After ignoring all the unnecessary text, you can create separate small functions to extract text. For example, extract a line if it matches a regular expression, read all text between two consecutive line numbers or regexes, read a fixed string. Here, you have the parsers. Now, you can read text in a line of a page or use a default value if there isn’t any.

public class ParseFromLineNumberWithRegex : IParse
{
    private readonly string Key;
    private readonly int LineNumber;
    private readonly Regex Pattern;
        
    public ParseFromLineNumberWithRegex(string key, int lineNumber, Regex pattern)
    {
        this.Key = key;
        this.LineNumber = lineNumber;
        this.Pattern = pattern;
    }
        
    // Parse if the given line matches a regex and
    // returns the first matching group
    public IDictionary<String, String> Parse(String line, int lineNumber)
    {
        if (lineNumber == this.LineNumber)
        {
            var matches = this.Pattern.Match(line);
            if (matches.Success)
            {
                HasMatched = true;
                var value = matches.Groups[1].Value;
                return new Dictionary<string, string> { { Key, value.Trim() } };
            }
        }
        return new Dictionary<string, string>();
    }
}

Transformations

But, what about the text spawning many pages?

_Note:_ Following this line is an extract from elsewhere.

0.3054, 0.3144], ["O", 0.6204, 0.4789, 0.3825], ["O", 0.1485, 0.5503, 0.6073], ["Zr", 0.585, 0.3707, 0.5312], ["O", 0.5735, 0.8067, 0.285], ["Zr", 0.0134, 0.333, 0.763], ["O", 0.6639, 0.9745, 0.8152], ["O", 0.5386, 0.2833, 0.6956], ["Zr", 0.3765, 0.0954, 0.7393], ["O", 0.5921, 0.3206, 0.2919], ["O", 0.7671, 0.105, 0.554], ["O", 0.425, 0.3462, 0.5736], ["Zr", 0.7932, 0.0982, 0.6396], ["Zr", 0.703, 0.2831, 0.3434], ["Zr", 0.1249, 0.6785, 0.563], ["O", 0.3763, 0.97, 0.8038], ["O", 0.3501, 0.7901, 0.2943], ["O", 0.6062, 0.0545, 0.6365], ["O", 0.4265, 0.5294, 0.3129], ["Zr", 0.107, 0.0075, 0.5316], ["O", 0.6289, 0.8441, 0.4964], ["O", 0.704, 0.2918, 0.5142], ["Zr", 0.2189, 0.6412, 0.6794], ["O", 0.4345, 0.4574, 0.6904], ["O", 0.98, 0.2341, 0.6065], ["O", 0.0867, 0.5268, 0.8011], ["O", 0.9077, 0.0256, 0.6663], ["Zr", 0.2608, 0.3639, 0.3501], ["O", 0.4716, 0.8951, 0.5575], ["O", 0.688, 0.8937, 0.6195], ["O", 0.9098, 0.8668, 0.307], ["Zr", 0.4749, 0.6385, 0.7213], ["O", 0.8281, 0.3937, 0.407], ["O", 0.7547, 0.5174, 0.4952], ["H", 0.4509, 0.618, 0.3155], ["H", 0.0626, 0.8502, 0.2451], ["H", 0.8608, 0.4804, 0.2691], ["H", 0.3362, 0.7094, 0.2821], ["H", 0.0569, 0.5262, 0.8373], ["H", 0.0661, 0.0927, 0.8282], ["H", 0.2451, 0.5075, 0.9275], ["H", 0.3336, 0.9542, 0.8379]]}, "definitions": "The barrier for holes is the channel's valence edge less the insulator's, and that for electrons is the insulator's conduction edge less the channel's. By our own rule, the glass's valence edge passes over one filled level for every 20 anions, which in oxides usually puts it 0.2 to 0.7 eV under the highest, and with nitrogen can put it further. Its conduction edge passes over up to as many empty levels that are spread over fewer than ten atoms.", "run_times": ["r²SCAN and HSE06 on the channel in our DFT code, 2 runs (3 to 12 atoms): 17 to 235 s each on 16 vCPUs (AMD EPYC, Intel Xeon).", "melt, quench and vibrations of the glass with PET-MAD, 6 runs (99 atoms): 888 to 1,535 s each on 4 vCPUs (AMD EPYC, Intel Xeon).", "r²SCAN relaxation of the glass in our DFT code, 6 runs (99 atoms): 70 to 394 s each on 16 vCPUs (AMD EPYC, Intel Xeon).", "levels of the glass in our DFT code, once with HSE06 and twice with dielectric-dependent PBE0, 6 runs (99 atoms): 195 to 486 s each on 16 vCPUs (AMD EPYC, Intel Xeon).", "melt and quench of the film with PET-MAD, 16 runs (147 atoms): 2,416 to 3,222 s each on 4 vCPUs (AMD EPYC).", "relaxation of the sheet on the film with PET-MAD and D3, 16 runs (183 atoms): 358 to 767 s each on 4 vCPUs (AMD EPYC).", "r²SCAN+rVV10 relaxation of the stack in our DFT code, 16 runs (183 atoms): 97 to 179 s each on 16 vCPUs (AMD EPYC)."]}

Now, you can introduce the transformations to flatten all lines spawning many pages into a single stream of lines. So, you can use the same parsers in every one of these lines.

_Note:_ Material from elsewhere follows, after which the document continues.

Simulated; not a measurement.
{"material": "amorphous SiO₂/largely crystalline HfO₂ with an oxide layer of 50% Ge and 50% Mo", "family": "dipole layers between amorphous silica and largely crystalline hafnia", "design": {"dopant": "Mo", "codopant": "Ge", "share": 50}, "added_cations_1e14_per_cm2": {"Ge": 3.63, "Mo": 3.63}, "method": "Learned potentials made this structure. NEP89 quenched the two films, and PET-MAD relaxed them, and then, with every mass set to 25 u, melted the middle of the stack at 5000 K, held it at 3200 K for 4.5 ps, cooled it to 1400 K in 9 ps and then to 100 K, and relaxed it. r²SCAN at 500 eV (PAW, Γ point, dipole correction) then relaxed it for up to 12 steps, towards 0.12 eV/Å. Atoms tagged 0 stayed where the potentials put them, and those tagged 2 moved as one body. The undoped stacks' and crystalline oxides' values were calculated beforehand in the DFT code, with the same PAW files. A threshold shift is the vacuum step of a blank, which is the same stack with a layer of HfO₂, less this stack's.", "check_against_measurements": "This method missed its check: for six elements, differences between mean shifts were 0.32 V off, where 0.25 was allowed and predicting no change gives 0.44. That supports a large change's direction, and not its size. The other quantities are unchecked. No measured shift was compared for Ge. No measured shift was compared for Mo.", "limits": "There is no silicon channel, gate metal or fixed charge, and the layer was put at the interface by hand. The potentials have no explicit long-range electrostatics. PET-MAD's energies favour large dipoles more than r²SCAN's do, so it probably exaggerates differences between layers. The slab's free faces can set its gap. The melt's height is fixed by an assumed volume for each oxide, which the added thickness mostly repeats.", "note": "This is one small glass. Its step scatters from glass to glass by 0.6 to 1.2 V, depending on the layer, so only the mean of many is a prediction. A state's shares are as the DFT code divides it among the atoms, and another division would give other shares.", "zero_of_the_shifts": "The blank only adds HfO₂ to HfO₂, which should shift nothing, yet its vacuum step lies 0.26 ± 0.05 V from that of the stack with no layer, for an unknown cause. So the zero of these shifts is unsure by about that much, and those from the blank were mostly more negative than the measured ones.", "threshold_shift_of_all_cells_V": {"mean": -0.362, "standard_error": 0.067, "cells": 127, "mean_from_the_stack_with_no_layer": -0.097}, "r2SCAN": {"vacuum_step_hafnia_less_silica_eV": -1.067, "slab_gap_eV": 2.043, "highest_filled_state_shares": {"Si": 0.0, "O": 0.94, "Hf": 0.05, "Ge": 0.0, "Mo": 0.0}, "lowest_empty_state_shares": {"Si": 0.0, "O": 0.4, "Hf": 0.02, "Ge": 0.04, "Mo": 0.54}, "threshold_shift_V": -0.413, "largest_force_left_eV_per_angstrom": 0.109, "dopants": {"Ge": {"effective_coordination_number": 4.14, "oxygen_bond_angstrom": 1.772, "share_of_its_oxygens_on_Si": 0.41, "share_of_its_oxygens_on_Hf": 0.47}, "Mo": {"effective_coordination_number": 4.11, "oxygen_bond_angstrom": 1.793, "share_of_its_oxygens_on_Si": 0.22, "share_of_its_oxygens_on_Hf": 0.44}}, "Si_O_Si_bridges": 42, "oxygens_on_one_Si": 12, "O_O_bonds": 0}, "structure_from_the_learned_potentials": {"cell_angstrom": [10.5, 10.5, 30.0], "elements": "Si O Si O O O O O O Si O O Si O O O Si O O O Si O O O Si O O O O O Si O Si Si Si Si Si Si O O O O O Si Si O O O Si O O Si O Si Si O O Si O Si O O O O Si O O O O O Si O O Hf O O O O O O O O Hf Hf O Hf O O Hf O O O O O O O O O Hf Hf Hf Hf Hf Hf Hf O Hf O O O O O Hf Hf Hf Hf O O O Hf O O O Hf O O O Hf O O O O O Hf Hf O O O O Hf O Hf O O O O O O O Ge O Mo O O O O O Mo O O Ge O O O O Mo O O O Ge Ge Mo", "tags": "0010100110000100011111110000010100001110001101101101011001100100011011102112212211121121212121122212121112211112112122112222112222121221121212211111111111111111111111111111", "positions_angstrom": [[4.132, 8.754, 5.945], [2.688, 8.373, 5.244], [10.418, 8.479, 12.834], [7.721, 10.191, 6.307], [8.925, 8.223, 12.207], [3.812, 10.216, 6.553], [1.936, 1.716, 6.064], [3.965, 2.806, 10.256], [5.808, 8.584, 11.012], [5.612, 3.394, 6.657], [0.353, 2.418, 8.153], [10.269, 0.332, 6.66], [8.254, 7.881, 8.481], [9.151, 2.608, 10.375], [8.756, 3.938, 7.916], [3.432, 5.638, 8.364], [9.342, 2.672, 8.747], [2.275, 0.761, 10.874], [0.433, 10.0, 12.477], [6.546, 2.62, 10.604], [4.318, 7.973, 11.238], [5.5, 4.906, 10.555], [7.819, 1.949, 12.758], [1.355, 6.2, 9.846], [0.407, 1.832, 6.615], [3.043, 1.366, 8.333], [9.001, 9.326, 8.464], [4.945, 4.82, 6.234], [0.233, 7.231, 5.565], [10.383, 8.003, 14.383], [9.237, 6.753, 6.003], [3.485, 7.82, 9.876], [8.638, 3.799, 6.289], [2.546, 6.866, 8.988], [3.883, 5.871, 6.809], [1.753, 7.31, 6.091], [0.653, 6.066, 11.284], [4.75, 3.591, 14.423], [2.573, 0.464, 13.617], [9.83, 2.774, 5.788], [2.514, 5.866, 5.913], [5.71, 3.415, 8.261], [0.364, 3.422, 14.782], [1.546, 0.706, 12.345], [7.04, 8.724, 6.087], [5.405, 4.562, 13.307], [0.947, 7.456, 12.067], [8.46, 1.379, 8.269], [5.4, 3.458, 9.853], [1.032, 2.204, 12.615], [4.424, 7.41, 6.833], [8.346, 6.926, 11.41], [5.634, 8.903, 5.283], [5.661, 5.532, 12.043], [7.878, 1.892, 11.121], [9.16, 6.843, 7.626], [8.917, 5.226, 5.576], [3.453, 1.299, 9.891], [7.902, 7.343, 9.924], [3.354, 1.25, 6.765], [6.888, 8.104, 7.609], [9.55, 5.857, 11.214], [7.098, 3.296, 5.992], [4.581, 2.198, 6.253], [8.854, 0.055, 7.419], [5.668, 0.372, 12.726], [3.507, 9.018, 12.153], [1.863, 7.658, 7.71], [7.125, 6.202, 12.183], [4.755, 0.326, 9.976], [6.663, 1.247, 13.698], [8.114, 7.74, 5.341], [9.224, 1.567, 24.702], [6.791, 1.329, 19.477], [0.411, 6.836, 18.973], [6.415, 1.564, 24.752], [9.224, 5.069, 24.7], [6.132, 3.202, 19.301], [1.485, 3.315, 22.941], [3.98, 8.565, 24.703], [3.683, 9.536, 17.728], [4.6, 4.226, 15.911], [0.885, 6.787, 15.605], [0.019, 10.314, 24.329], [5.522, 4.942, 20.988], [4.287, 3.205, 20.485], [3.975, 1.572, 24.698], [5.749, 6.803, 19.193], [7.852, 1.566, 23.229], [0.573, 10.422, 18.958], [4.016, 6.814, 22.744], [5.278, 1.346, 20.968], [9.23, 8.567, 24.703], [1.999, 5.4, 17.122], [2.844, 9.968, 20.22], [3.972, 5.069, 24.704], [6.414, 5.065, 24.754], [4.01, 3.322, 22.743], [6.911, 5.099, 19.49], [5.269, 6.816, 24.329], [6.892, 8.487, 19.421], [2.603, 5.067, 23.227], [9.763, 3.392, 20.643], [9.567, 6.848, 20.609], [4.405, 6.58, 20.69], [6.735, 3.316, 22.94], [0.022, 6.816, 24.325], [8.211, 5.004, 21.071], [8.214, 6.817, 19.165], [8.145, 1.652, 20.961], [2.911, 4.954, 21.06], [9.261, 3.314, 22.746], [1.71, 5.274, 19.36], [1.828, 1.477, 19.572], [7.852, 5.066, 23.229], [1.506, 8.622, 19.144], [9.264, 10.314, 22.745], [1.165, 5.066, 24.751], [0.24, 5.164, 20.88], [9.596, 10.351, 20.594], [1.164, 1.565, 24.756], [6.421, 8.567, 24.755], [6.738, 10.315, 22.937], [5.264, 3.316, 24.327], [1.776, 8.095, 17.033], [7.117, 1.313, 17.408], [6.74, 6.817, 22.943], [5.272, 10.314, 24.327], [1.488, 10.316, 22.941], [4.014, 10.312, 22.746], [8.109, 8.547, 21.099], [9.264, 6.817, 22.743], [0.143, 1.565, 20.901], [2.607, 8.567, 23.229], [2.601, 1.566, 23.23], [8.222, 10.214, 19.147], [0.223, 8.604, 20.775], [1.491, 6.818, 22.935], [5.633, 10.153, 19.291], [0.015, 3.314, 24.329], [0.927, 3.355, 19.252], [7.856, 8.566, 23.23], [1.171, 8.564, 24.752], [5.199, 8.523, 21.039], [4.476, 6.632, 12.108], [7.627, 0.312, 10.729], [7.318, 0.23, 14.785], [1.212, 4.728, 11.994], [3.224, 3.206, 13.968], [5.992, 10.308, 11.081], [1.766, 5.522, 14.377], [8.641, 4.487, 17.011], [8.799, 3.868, 18.779], [4.343, 6.852, 16.734], [2.516, 8.21, 14.754], [7.036, 5.147, 17.25], [4.55, 9.469, 15.148], [3.578, 8.45, 16.438], [5.715, 2.3, 14.485], [3.88, 4.848, 18.803], [3.734, 5.142, 17.095], [8.475, 3.221, 15.923], [2.812, 7.188, 19.686], [2.764, 1.902, 21.234], [6.987, 8.863, 17.236], [7.734, 10.355, 16.579], [3.482, 2.238, 18.875], [9.794, 5.737, 16.33], [9.411, 10.218, 16.598], [3.381, 9.456, 13.8], [4.519, 10.191, 20.79], [1.495, 3.803, 13.61]]}, "structure_after_r2SCAN": {"cell_angstrom": [10.5, 10.5, 30.0], "elements": "Si O Si O O O O O O Si O O Si O O O Si O O O Si O O O Si O O O O O Si O Si Si Si Si Si Si O O O O O Si Si O O O Si O O Si O Si Si O O Si O Si O O O O Si O O O O O Si O O Hf O O O O O O O O Hf Hf O Hf O O Hf O O O O O O O O O Hf Hf Hf Hf Hf Hf Hf O Hf O O O O O Hf Hf Hf Hf O O O Hf O O O Hf O O O Hf O O O O O Hf Hf O O O O Hf O Hf O O O O O O O Ge O Mo O O O O O Mo O O Ge O O O O Mo O O O Ge Ge Mo", "tags": "0010100110000100011111110000010100001110001101101101011001100100011011102112212211121121212121122212121112211112112122112222112222121221121212211111111111111111111111111111", "positions_angstrom": [[4.132, 8.754, 5.945], [2.688, 8.373, 5.244], [10.557, 8.668, 12.784], [7.721, 10.191, 6.307], [9.041, 8.343, 12.232], [3.812, 10.216, 6.553], [1.936, 1.716, 6.064], [3.986, 2.969, 10.223], [5.868, 8.717, 10.884], [5.612, 3.394, 6.657], [0.353, 2.418, 8.153], [10.269, 0.332, 6.66], [8.254, 7.881, 8.481], [9.191, 2.679, 10.365], [8.756, 3.938, 7.916], [3.432, 5.638, 8.364], [9.342, 2.672, 8.747], [2.302, 0.996, 10.888], [0.495, 10.198, 12.389], [6.571, 2.732, 10.616], [4.386, 8.089, 11.142], [5.622, 5.06, 10.458], [7.894, 2.116, 12.74], [1.375, 6.217, 9.867], [0.407, 1.832, 6.615], [3.043, 1.366, 8.333], [9.001, 9.326, 8.464], [4.945, 4.82, 6.234], [0.233, 7.231, 5.565], [10.683, 8.319, 14.352], [9.237, 6.753, 6.003], [3.506, 7.857, 9.824], [8.638, 3.799, 6.289], [2.546, 6.866, 8.988], [3.883, 5.871, 6.809], [1.753, 7.31, 6.091], [0.74, 6.15, 11.346], [4.944, 3.785, 14.393], [2.67, 0.602, 13.577], [9.83, 2.774, 5.788], [2.514, 5.866, 5.913], [5.71, 3.415, 8.261], [0.654, 3.623, 15.03], [1.601, 0.909, 12.364], [7.04, 8.724, 6.087], [5.506, 4.616, 13.135], [1.043, 7.602, 12.016], [8.46, 1.379, 8.269], [5.444, 3.576, 9.842], [1.111, 2.382, 12.768], [4.424, 7.41, 6.833], [8.452, 7.04, 11.451], [5.634, 8.903, 5.283], [5.757, 5.674, 11.959], [7.911, 2.01, 11.12], [9.16, 6.843, 7.626], [8.917, 5.226, 5.576], [3.482, 1.453, 9.884], [7.988, 7.374, 9.95], [3.354, 1.25, 6.765], [6.888, 8.104, 7.609], [9.635, 5.945, 11.322], [7.098, 3.296, 5.992], [4.581, 2.198, 6.253], [8.854, 0.055, 7.419], [5.779, 0.479, 12.747], [3.631, 9.201, 12.029], [1.863, 7.658, 7.71], [7.196, 6.362, 12.205], [4.799, 0.504, 10.001], [6.778, 1.4, 13.702], [8.114, 7.74, 5.341], [9.81, 2.231, 24.535], [7.344, 1.991, 19.297], [0.956, 7.476, 18.821], [7.001, 2.228, 24.586], [9.811, 5.733, 24.533], [6.662, 3.851, 19.145], [2.071, 3.98, 22.774], [4.566, 9.229, 24.536], [4.177, 9.977, 17.634], [4.982, 4.626, 15.776], [1.311, 7.173, 15.527], [0.605, 10.978, 24.162], [6.074, 5.599, 20.84], [4.841, 3.858, 20.323], [4.561, 2.236, 24.531], [6.297, 7.454, 19.056], [8.438, 2.23, 23.063], [1.134, 11.066, 18.778], [4.602, 7.479, 22.577], [5.846, 2.0, 20.799], [9.816, 9.231, 24.536], [2.51, 5.93, 17.008], [3.403, 10.626, 20.077], [4.558, 5.733, 24.537], [7.0, 5.729, 24.587], [4.596, 3.986, 22.577], [7.45, 5.75, 19.352], [5.855, 7.48, 24.162], [7.437, 9.124, 19.284], [3.189, 5.731, 23.061], [10.308, 4.016, 20.469], [10.133, 7.497, 20.449], [4.953, 7.234, 20.533], [7.321, 3.98, 22.773], [0.608, 7.48, 24.158], [8.784, 5.627, 20.895], [8.757, 7.453, 19.04], [8.711, 2.291, 20.782], [3.472, 5.609, 20.912], [9.847, 3.979, 22.579], [2.241, 5.912, 19.238], [2.386, 2.133, 19.404], [8.438, 5.73, 23.062], [2.069, 9.274, 18.99], [9.85, 10.978, 22.578], [1.751, 5.73, 24.584], [0.79, 5.804, 20.728], [10.156, 11.001, 20.406], [1.75, 2.229, 24.59], [7.007, 9.231, 24.588], [7.324, 10.979, 22.77], [5.85, 3.98, 24.16], [2.212, 8.627, 16.896], [7.647, 1.925, 17.228], [7.326, 7.481, 22.776], [5.858, 10.978, 24.161], [2.074, 10.98, 22.774], [4.6, 10.977, 22.579], [8.699, 9.24, 20.929], [9.85, 7.481, 22.576], [0.706, 2.2, 20.747], [3.193, 9.231, 23.062], [3.187, 2.23, 23.063], [8.783, 10.869, 18.925], [0.798, 9.262, 20.61], [2.077, 7.482, 22.768], [6.187, 10.809, 19.115], [0.601, 3.979, 24.162], [1.457, 3.998, 19.106], [8.442, 9.23, 23.064], [1.757, 9.228, 24.585], [5.765, 9.182, 20.881], [4.57, 6.77, 12.042], [7.672, 0.43, 10.739], [7.552, 0.482, 14.779], [1.328, 4.852, 12.082], [3.389, 3.382, 14.1], [6.035, 10.437, 11.072], [1.954, 5.733, 14.34], [8.979, 4.959, 16.805], [9.284, 4.346, 18.559], [4.866, 7.311, 16.577], [2.948, 8.349, 14.639], [7.47, 5.779, 17.151], [4.816, 9.87, 14.984], [3.996, 8.875, 16.35], [5.838, 2.452, 14.492], [4.427, 5.485, 18.685], [4.243, 5.634, 16.969], [8.614, 3.848, 15.6], [3.348, 7.826, 19.548], [3.326, 2.573, 21.058], [7.578, 9.366, 17.17], [8.252, 10.892, 16.522], [4.023, 2.91, 18.69], [10.207, 6.155, 16.225], [9.925, 10.832, 16.311], [3.618, 9.679, 13.673], [5.084, 10.847, 20.627], [1.665, 3.972, 13.741]]}, "run_times": ["melt and quench of 2 cells with the learned potential PET-MAD, 64 runs (172 atoms): 2,213 to 8,244 s each on 4 vCPUs (AMD EPYC, Intel Xeon).", "r²SCAN relaxation, 128 runs (172 atoms): 115 to 1,035 s each on 16 vCPUs (AMD EPYC, Intel Xeon).", "HSE06 single point, 4 runs (172 atoms): 483 to 725 s each on 16 vCPUs (AMD EPYC, Intel Xeon)."]}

For example, in the case of an invoice, imagine all purchased items are in a table. It starts with a header and ends with the subtotal of all purchased items. So you can use again some skippers to extract these lines between the header and the subtotal.

public class TransformFromMultipleSkips : ITransform
{
    private readonly IList<ISkip> ToSkip;

    public TransformFromMultipleSkips(IList<ISkip> skippers)
    {
        ToSkip = skippers;
    }

    public List<string> Transform(List<List<string>> allPages)
    {
       // Chain applies the next skipper on the output of the previous one
        List<String> details = ToSkip.Chain(allPages)
                                     .SelectMany(t => t)
                                     .ToList();
        return details;
    }
}

// Table starts with "Code Description Price Total"
// and ends with "S U B T O T A L"
new TransformFromMultipleSkips(
    new SkipBeforeRegexAndAfterRegex(
        before: new Regex(@"\|\s+Code\s+.+Total\s+\|"),
        after: new Regex(@"\|\s+\|\s+S U B T O T A L\s+\|")),
    new SkipBlankLines());

All the pieces

Then, you can create a method put everything in place. You apply all skippers in every page, so you only keep relevant information. After that, you run all parsers in the appropriate pages and lines from the output of skippers.

public Dictionary<string, Dictionary<string, string>> Parse(List<List<String>> lines)
{
    List<List<String>> pages = _headerSkipers.Chain(lines);

    foreach (var page in pages.Select((Content, Number) => new { Number, Content }))
    {
        var parsers = FindPasersForPage(_headerParsers, page.Number, lines.Count);
        if (parsers.Any())
            ParseOnceInPage(parsers, page.Content);
    }

    if (_detailParsers != null && _detailParsers.Any())
    {
        List<String> details = (_transform != null)
                ? _transform.Transform(pages)
                : pages.SelectMany(t => t).ToList();

        ParseInEveryLine(_detailParsers, details);
    }

    return _output;
}

Conclusion

Finally, with this approach, you or any of your coworkers could reuse the same constructs to parse a new file. You can add new files without coding the whole thing every time you are asked to support a new file. You need to come up with the right skippers and parsers based on the structure of the new file.

PS: All these ideas and other suggestions from my coworkers gave birth to Parsinator, a library to turn structured or unstructured text into a header-detail representation. I used Parsinator to connect 4 legacy client softwares to a document API by parsing pdfs and plain text files to input xml files. In the Sample project you can see how to parse a plain-text invoice and a GPS frame. Feel free to take a look at it. All ideas and contributions are more than welcome!